The PSOE-Podemos coalition is not only Spain’s most left-wing government since the country restored democracy after dictator Francisco Franco’s death in 1975; currently, it’s also the most leftist government in the entire European Union (E.U.). As you would expect, this has brought about a barrage of progressive pet projects…a torrent of debt, public spending, and tax increases. …The government’s budget for 2021 also includes record levels of spending after the executive raised the ceiling on non-financial expenditures by over 50 percent. …The Spanish government has also taken advantage of the current crisis to impose drastic tax hikes. These include a “tax harmonization” scheme—a euphemism for getting rid of fiscal competition—that would end the freedom of autonomous communities, the largest political and administrative units in Spain, to set their own policies in terms of wealth, inheritance, and income taxes, the last of which consist of both a national and a regional rate.
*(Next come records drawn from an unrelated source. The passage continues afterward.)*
Computed values

crystal & space group & case & experimental value & method & remark & result \\
\hline
KTaO$_{2}$ & P6$_{3}$/mmc & - & - & DFT (PBEsol) & - & calculated density 8.473 g/cm^3; nearest-neighbor distance averaged over all atoms 2.256 Å; lattice parameter a 2.985 Å; c 12.81 Å; mean distance d$_{avg}$ of the 6 nearest atoms from the K site 2.579 Å \\
CTe$_{2}$ & Pa-3 & - & - & r2SCAN+rVV10 & - & calculated density 4.194 g/cm^3; nearest-neighbor distance averaged over all atoms 1.905 Å; lattice parameter a 7.508 Å; mean distance between the Te site and its first-shell neighbors 1.905 Å \\
ZrSiC2 & R3m & - & - & r2SCAN+rVV10 & - & calculated density 4.242 g/cm^3; nearest-neighbor distance averaged over all atoms 1.803 Å; lattice parameter a 3.266 Å; c 18.22 Å; mean distance d$_{avg}$ of the 3 nearest atoms from the Zr site 2.133 Å \\
TaPt$_{2}$Ni & I4/mmm & - & - & r2SCAN meta-GGA & - & calculated density 18.06 g/cm^3; nearest-neighbor distance averaged over all atoms 2.725 Å; lattice parameter a 3.853 Å; c 7.799 Å; shortest interatomic distance involving Pt 2.725 Å \\
1T-ZrSe$_{2}$ & P-3m1 & - & density = 5.47 g/cm³, a = 3.771, c = 6.128 Å (1T trigonal, powder X-ray diffraction refinement) & r2SCAN+D3(BJ) & - & calculated density 5.405 g/cm^3; nearest-neighbor distance averaged over all atoms 2.689 Å; lattice parameter a 3.785 Å; c 6.169 Å; mean distance d$_{avg}$ of the 3 nearest atoms from the Se site 2.689 Å \\
Ti$_{2}$Sb & P6$_{3}$/mmc & - & - & r2SCAN meta-GGA & - & calculated density 6.648 g/cm^3; nearest-neighbor distance averaged over all atoms 2.755 Å; lattice parameter a 4.752 Å; c 5.555 Å; mean distance d$_{avg}$ of the 11 nearest atoms from the Sb site 2.931 Å \\
Zn$_{4}$S$_{2}$SeTe & I-42m & - & - & r2SCAN meta-GGA & - & calculated density 4.928 g/cm^3; nearest-neighbor distance averaged over all atoms 2.410 Å; lattice parameter a 5.647 Å; c 11.25 Å; mean distance d$_{avg}$ of the 4 nearest atoms from the Zn site 2.445 Å \\
TiCo$_{2}$CuAlGa & Pmm2 & Pmm2 ordering, 0% unlike pairs & - & r2SCAN meta-GGA & - & calculated density 7.297 g/cm^3; nearest-neighbor distance averaged over all atoms 2.476 Å; lattice parameter a 2.898 Å; lattice parameter b 4.099 Å; c 12.49 Å \\
CuFe$_{5}$Se$_{8}$ & F-43m & - & - & DFT (PBEsol) & doubtful & calculated density 6.840 g/cm^3; nearest-neighbor distance averaged over all atoms 2.273 Å; lattice parameter a 9.818 Å; mean distance between the Fe site and its first-shell neighbors 2.362 Å \\
Hg$_{3}$SnSeTe$_{3}$ & R3m & - & - & r2SCAN meta-GGA & - & calculated density 8.788 g/cm^3; nearest-neighbor distance averaged over all atoms 2.992 Å; lattice parameter a 4.303 Å; mean distance d$_{avg}$ of the 6 nearest atoms from the Hg site 3.044 Å \\
AuSn$_{2}$Sb$_{3}$ & Cm & Imm2-ordered & - & r2SCAN meta-GGA & - & calculated density 6.532 g/cm^3; nearest-neighbor distance averaged over all atoms 2.733 Å \\
Ba$_{6}$Ni$_{5}$Se$_{15}$ & R32 & - & - & r2SCAN meta-GGA & - & calculated density 5.667 g/cm^3; nearest-neighbor distance averaged over all atoms 2.608 Å; lattice parameter a 12.06 Å; c 16.05 Å; mean distance between the Se site and its first-shell neighbors 2.451 Å \\
Ga$_{3}$Al$_{2}$N$_{3}$P$_{2}$ & Cm & - & - & r2SCAN meta-GGA & - & calculated density 4.297 g/cm^3; nearest-neighbor distance averaged over all atoms 2.019 Å; lattice parameter a 17.78 Å; lattice parameter b 3.425 Å; c 4.829 Å; conventional unit-cell parameter β 105.2 ° \\
TaNb$_{2}$TiCo$_{8}$ & P3m1 & - & - & r2SCAN meta-GGA & doubtful & calculated density 9.569 g/cm^3; nearest-neighbor distance averaged over all atoms 2.487 Å; lattice parameter a 4.779 Å; c 7.773 Å; mean distance d$_{avg}$ of the 16 nearest atoms from the Ti site 2.822 Å \\
PtCo3 & Pm-3m & -1.6% biaxial strain in the (110) plane & - & DFT (PBEsol) & - & calculated density 13.46 g/cm^3; nearest-neighbor distance averaged over all atoms 2.508 Å; smallest first-neighbour distance of platinum 2.508 Å; longest Pt bond length in the first coordination shell 2.578 Å; out-of-plane strain normal to (110) 1.158 % \\
Mn$_{3}$Sn$_{2}$O$_{2}$ & R-3m & - & - & DFT (PBEsol) & - & calculated density 7.140 g/cm^3; nearest-neighbor distance averaged over all atoms 2.112 Å; lattice parameter a 5.198 Å; c 12.95 Å; mean distance d$_{avg}$ of the 3 nearest atoms from the O site 1.912 Å \\
Pd$_{4}$Al & I4/m & - & - & r2SCAN meta-GGA & - & calculated density 10.26 g/cm^3; nearest-neighbor distance averaged over all atoms 2.720 Å; lattice parameter a 6.112 Å; c 3.923 Å; mean distance d$_{avg}$ of the 12 nearest atoms from the Pd site 2.748 Å \\
Mo5W4Al & P4/mmm & - & - & r2SCAN meta-GGA & - & calculated density 13.17 g/cm^3; nearest-neighbor distance averaged over all atoms 2.707 Å; lattice parameter a 3.167 Å; c 15.61 Å; mean distance between the Mo site and its first-shell neighbors 2.888 Å \\
ordered In$_{0.5}$Al$_{0.5}$Bi & Cm & - & - & DFT (PBEsol) & - & calculated density 6.660 g/cm^3; nearest-neighbor distance averaged over all atoms 2.788 Å \\
Sc$_{2}$Re$_{2}$BC$_{2}$ & P1 & - & - & r2SCAN meta-GGA & - & calculated density 9.036 g/cm^3; nearest-neighbor distance averaged over all atoms 2.097 Å; lattice parameter a 5.881 Å; lattice parameter b 6.287 Å; c 6.331 Å; mean distance d$_{avg}$ of the 4 nearest atoms from the Re site 2.066 Å \\
Nb$_{6}$MoPd & Cmmm & - & - & r2SCAN meta-GGA & - & calculated density 9.126 g/cm^3; nearest-neighbor distance averaged over all atoms 2.803 Å \\
zinc-blende HgSe & - & - & density = 8.26 g/cm³ (tiemannite, given as specific gravity of mineral), a = 6.07 Å (zinc blende, 300 K) & r2SCAN meta-GGA & - & calculated density 7.855 g/cm^3; nearest-neighbor distance averaged over all atoms 2.677 Å; lattice parameter a 6.183 Å; shortest interatomic distance involving Hg 2.677 Å \\
Ta4RuAu & P4/mmm & - & - & r2SCAN meta-GGA & - & calculated density 16.34 g/cm^3; nearest-neighbor distance averaged over all atoms 2.823 Å; lattice parameter a 2.951 Å; c 11.93 Å; mean distance between the Ta site and its first-shell neighbors 2.949 Å \\
Mo7Co & Im-3m & - & - & r2SCAN meta-GGA & - & calculated density 9.999 g/cm^3; nearest-neighbor distance averaged over all atoms 2.701 Å; lattice parameter a 6.237 Å; mean distance d$_{avg}$ of the 8 nearest atoms from the Mo site 2.701 Å \\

Let’s now look at a few additional passages from the article.
One of the reasons I oppose fiscal centralization in Europe is that it will subsidize more bad policy. Which is now happening.
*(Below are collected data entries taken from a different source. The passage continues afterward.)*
Simulation summary

Compound & Symmetry & Method & Remark & Result \\
\hline
monoclinic C$_{12}$H$_{8}$N$_{4}$Nd$_{2}$O$_{14}$ & C2/c & HSE06 & 4f levels left out & theoretical bandgap in the monolayer limit 4.60 eV \\
monoclinic CsPCl$_{4}$ & C2/m & HSE06 & - & theoretical bandgap in the monolayer limit 4.69 eV \\
RaPb2I6 & C2/m & r2SCAN+rVV10 & - & theoretical bandgap in the monolayer limit 3.18 eV; theoretical monolayer direct band gap 3.34 eV; theoretical single-layer band gap including spin-orbit interaction 2.44 eV \\
Zr(NH3)F4 & P-1 & HSE06 & - & theoretical bandgap in the monolayer limit 7.23 eV \\
monoclinic indium gallium fluoride InGaF$_{4}$ & C2/c & r2SCAN+rVV10 & - & theoretical bandgap in the monolayer limit 3.88 eV \\
hexagonal molybdenum ditelluride & P-6m2 & r2SCAN+rVV10 & - & theoretical bandgap in the monolayer limit 1.17 eV; theoretical single-layer band gap including spin-orbit interaction 1.04 eV \\
monoclinic tantalum rhodium telluride TaRhTe$_{2}$ & P2$_{1}$/c & HSE06 & - & theoretical bandgap in the monolayer limit 0.42 eV \\
monoclinic antimony selenide & P2$_{1}$/c & r2SCAN+rVV10 & - & theoretical bandgap in the monolayer limit 1.75 eV; theoretical monolayer direct band gap 1.85 eV; theoretical single-layer band gap including spin-orbit interaction 1.71 eV \\
NaSbI4 & C2/m & r2SCAN+rVV10 & - & theoretical bandgap in the monolayer limit 2.03 eV; theoretical monolayer direct band gap 2.11 eV; theoretical single-layer band gap including spin-orbit interaction 1.76 eV \\
triclinic C$_{30}$H$_{26}$Co$_{3}$O$_{16}$ & P-1 & HSE06 & - & theoretical bandgap in the monolayer limit 2.96 eV \\
monoclinic Sb$_{2}$OTe$_{2}$ & C2/m & r2SCAN+rVV10 & - & theoretical bandgap in the monolayer limit 1.02 eV; theoretical monolayer direct band gap 1.14 eV; theoretical single-layer band gap including spin-orbit interaction 0.94 eV \\
NiO2 & P63mc & HSE06 & - & theoretical bandgap in the monolayer limit 3.24 eV \\
C14H12CoF2O6 & P21/c & HSE06 & - & theoretical bandgap in the monolayer limit 4.25 eV \\
triclinic PdTeI$_{2}$ & P-1 & r2SCAN+rVV10 & - & theoretical bandgap in the monolayer limit 0.70 eV; theoretical monolayer direct band gap 0.95 eV; theoretical single-layer band gap including spin-orbit interaction 0.64 eV \\
rhombohedral Ba-Rh-Cu compound Ba$_{2}$RhCu & R3m & r2SCAN+rVV10 & - & theoretical bandgap in the monolayer limit 0.00 eV \\
tetragonal CaBiS$_{2}$F & P4/nmm & HSE06 & - & theoretical bandgap in the monolayer limit 1.16 eV \\
monoclinic TlNbOI$_{4}$ & C2 & HSE06 & - & theoretical bandgap in the monolayer limit 1.20 eV \\
rhombohedral silver osmium bromide Ag$_{2}$OsBr$_{6}$ & R-3 & HSE06 & - & theoretical bandgap in the monolayer limit 1.34 eV \\
triclinic scandium thiophosphate & P-1 & HSE06 & - & theoretical bandgap in the monolayer limit 3.00 eV \\
orthorhombic GePS & Pnna & HSE06 & - & theoretical bandgap in the monolayer limit 2.97 eV \\
monoclinic chromium vanadium sulfide CrV$_{2}$S$_{6}$ & P2/c & HSE06 & - & theoretical bandgap in the monolayer limit 0.81 eV \\
orthorhombic zirconium tin sulfide ZrSnS$_{4}$ & Pmn2$_{1}$ & HSE06 & - & theoretical bandgap in the monolayer limit 1.16 eV \\
monoclinic GdI$_{2}$Br & C2/m & HSE06 & - & theoretical bandgap in the monolayer limit 4.10 eV \\
Ag2ThBr8 (silver thorium bromide) & C2/m & HSE06 & - & theoretical bandgap in the monolayer limit 2.80 eV \\
rhombohedral BaAgSeI & R-3m & HSE06 & - & theoretical bandgap in the monolayer limit 2.55 eV \\
triclinic calcium bismuth oxide Ca$_{2}$Bi$_{10}$O$_{17}$ & P1 & HSE06 & - & theoretical bandgap in the monolayer limit 3.90 eV \\
trigonal LaH$_{2}$I & P-3m1 & HSE06 & - & theoretical bandgap in the monolayer limit 3.04 eV \\
trigonal magnesium cadmium bromide Mg$_{2}$CdBr$_{6}$ & P-31m & HSE06 & - & theoretical bandgap in the monolayer limit 5.19 eV \\
monoclinic SiTeS & P2$_{1}$/c & HSE06 & - & theoretical bandgap in the monolayer limit 2.90 eV \\
triclinic CaSb$_{2}$F$_{12}$ & P-1 & HSE06 & - & theoretical bandgap in the monolayer limit 7.75 eV \\
InTaSe4 & C2/m & HSE06 & - & theoretical bandgap in the monolayer limit 0.30 eV \\
rhombohedral lithium zirconium chloride & R-3 & HSE06 & - & theoretical bandgap in the monolayer limit 5.08 eV \\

Spain’s spending spree will be subsidized with €140 billion ($172 billion) of E.U. money, part of a “recovery fund” agreed upon last July at an emergency summit in Brussels.
It’s also worth noting that higher taxes don’t necessarily produce more revenue.
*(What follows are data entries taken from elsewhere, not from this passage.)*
DFT results

| formula | space group | system | experimental value | functional | result |
|---|---|---|---|---|---|
| CaCdS2O8 | Amm2 | [100] axis strained uniaxially by -1.2% | - | DFT (PBEsol) | lattice constant a 6.846 Å; lattice constant b 6.905 Å; lattice constant c 6.245 Å; density 3.877 g/cm³; mean distance to the nearest neighbour 1.614 Å; shortest distance from O to its first shell of neighbours 1.479 Å |
| WSSe | - | sheet | - | DFT (PBEsol) | lattice constant a 3.207 Å; mean distance to the nearest neighbour 2.443 Å; height between the outermost atoms 3.243 Å; shortest distance from W to its first shell of neighbours 2.405 Å; longest distance from W to its first shell of neighbours 2.519 Å |
| InAl2N3 | Cmc2_1 | biaxially strained by +1% in the (001) plane | - | DFT (r2SCAN) | lattice constant a 9.858 Å; lattice constant b 5.667 Å; lattice constant c 5.166 Å; density 4.851 g/cm³; mean distance to the nearest neighbour 1.945 Å; shortest distance from N to its first shell of neighbours 1.897 Å |
| Zn2TiSnO6 | R3 | [0001] axis strained uniaxially by +1% | - | DFT (PBEsol) | lattice constant a 5.176 Å; lattice constant c 13.96 Å; density 6.050 g/cm³; mean distance to the nearest neighbour 1.955 Å; shortest distance from Zn to its first shell of neighbours 1.967 Å; longest distance from Zn to its first shell of neighbours 2.236 Å |
| WMoO6 | Cmm2 | starting from Cmm2 polymorph 1 | - | DFT (r2SCAN) | lattice constant a 10.72 Å; lattice constant b 10.74 Å; lattice constant c 3.912 Å; density 5.540 g/cm³; mean distance to the nearest neighbour 1.774 Å; shortest distance from W to another atom 1.782 Å |
| Al3As2Sb | I-4m2 | -1.5% uniaxial strain along [001] | - | DFT (r2SCAN) | lattice constant a 4.156 Å; lattice constant c 17.25 Å; density 3.931 g/cm³; mean distance to the nearest neighbour 2.505 Å; shortest distance from Sb to its first shell of neighbours 2.618 Å; longest distance from Sb to its first shell of neighbours 2.618 Å |
| Mg2TiGeO6 | R3 | - | - | DFT (PBEsol) | lattice constant a 5.017 Å; lattice constant c 13.76 Å; density 4.403 g/cm³; mean distance to the nearest neighbour 1.903 Å; shortest distance from Ge to its first shell of neighbours 1.853 Å; longest distance from Ge to its first shell of neighbours 1.993 Å |
| Ag9InSn2 | P-6m2 | biaxially strained by +2.4% in the (11-20) plane | - | DFT (PBE) | lattice constant a 3.131 Å; lattice constant c 29.50 Å; density 9.010 g/cm³; mean distance to the nearest neighbour 2.947 Å; shortest distance from Ag to its first shell of neighbours 2.923 Å; longest distance from Ag to its first shell of neighbours 3.193 Å |
| Ca2NI | R-3m | - | a = 3.809, c = 21.795 Å | DFT (PBEsol) | lattice constant a 3.757 Å; lattice constant c 21.61 Å; density 4.169 g/cm³; mean distance to the nearest neighbour 2.666 Å; shortest distance from Ca to its first shell of neighbours 2.474 Å; longest distance from Ca to its first shell of neighbours 2.474 Å |
| brookite titanium dioxide | - | - | a = 9.19 Å (oP24, on the paper's own axes), density 4.14 g/cm³ (brookite, specific gravity of mineral) | DFT (PBEsol) | lattice constant a 5.127 Å; lattice constant b 9.186 Å; lattice constant c 5.450 Å; density 4.133 g/cm³; mean distance to the nearest neighbour 1.883 Å; shortest distance from O to its first shell of neighbours 1.865 Å |
| YSc3InN5 | Imm2 | under 10 GPa pressure | - | DFT (r2SCAN) | lattice constant a 3.223 Å; lattice constant b 4.579 Å; lattice constant c 16.01 Å; density 5.741 g/cm³; mean distance to the nearest neighbour 2.236 Å; shortest distance from N to its first shell of neighbours 2.183 Å |
| Pt2GeSi | P2_1/m | biaxially strained by -1.5% in the (010) plane | - | DFT (PBEsol) | lattice constant a 5.575 Å; lattice constant b 3.709 Å; lattice constant c 5.960 Å; density 13.23 g/cm³; mean distance to the nearest neighbour 2.437 Å; shortest distance from Si to its first shell of neighbours 2.401 Å |
| Hf2Ti2CrC5 | R-3m | - | - | DFT (PBEsol) | lattice constant a 3.101 Å; lattice constant c 37.61 Å; density 8.984 g/cm³; mean distance to the nearest neighbour 2.162 Å; shortest distance from C to its first shell of neighbours 2.088 Å; longest distance from C to its first shell of neighbours 2.255 Å |
| InGa3N4 | P3m1 | [0001] axis strained uniaxially by -0.8% | - | DFT (PBE) | lattice constant a 3.311 Å; lattice constant c 21.50 Å; density 6.185 g/cm³; mean distance to the nearest neighbour 1.979 Å; shortest distance from Ga to its first shell of neighbours 1.938 Å; longest distance from Ga to its first shell of neighbours 2.007 Å |
| Ag2BiPS4 | C2/m | - | - | DFT (PBEsol) | lattice constant a 12.33 Å; lattice constant b 3.776 Å; lattice constant c 6.645 Å; density 6.374 g/cm³; mean distance to the nearest neighbour 2.600 Å; β of the conventional cell 100.4 ° |
| GdNi5 | P6/mmm | [11-20] axis strained uniaxially by -3% | unstrained GdNi5 (CaCu5 type, P6/mmm): density 9.07 g/cm³ (X-ray density from lattice constants); unstrained GdNi5 (P6/mmm): a = 4.912, c = 3.965 Å (X-ray diffraction) | DFT (PBEsol) | lattice constant a 4.834 Å; lattice constant c 3.926 Å; density 9.630 g/cm³; mean distance to the nearest neighbour 2.435 Å; shortest distance from Ni to its first shell of neighbours 2.340 Å; longest distance from Ni to its first shell of neighbours 2.425 Å |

This is a lesson Spanish politicians already should have learned because of mistakes by the central government.
They also have evidence at the regional level. Catalonia has a bigger population than Madrid and imposes higher tax rates, but it collects less revenue.
…although Madrid…charges some of the country’s lowest rates for inheritance and income taxes, the region raises €900 million ($1.1 billion) more in taxes per year than the far more interventionist Catalonia according to economist José María Rotellar.
As you might expect, politicians in Catalonia grouse that Madrid’s lower tax rates are “fiscal dumping” and they argue in favor of tax harmonization.
Madrid’s leading lawmaker has a very deft response.
…the Republican Left of Catalonia, the pro-Catalan independence party that allowed Sánchez to become president, recently accused Madrid of practicing “fiscal dumping.” …Isabel Díaz Ayuso, the Popular Party president of the Community of Madrid, stated that “if Catalonia wants fiscal harmonization, they should reduce their own taxes,” a reference to that region’s notoriously high taxation levels.
Touche!
Let’s close by returning to the big-picture topic of whether it’s a good idea for Spain’s government to expand the nation’s fiscal burden.
The leftists politicians currently in charge make the usual class-warfare arguments about helping the poor and penalizing the rich. Whenever I hear that kind of nonsense, I’m reminded of this jaw-dropping story about how people with modest incomes are being strangled by statism.
Imagine only making €1000 per month and losing two-thirds of your income to government?!?
No wonder Spaniards come up with clever ways of lowering their tax burdens.
P.S. The current government of Spain may be naive (or malicious) about taxes, but there are some sensible economists at the country’s central bank who have written about the negative impact of higher tax rates.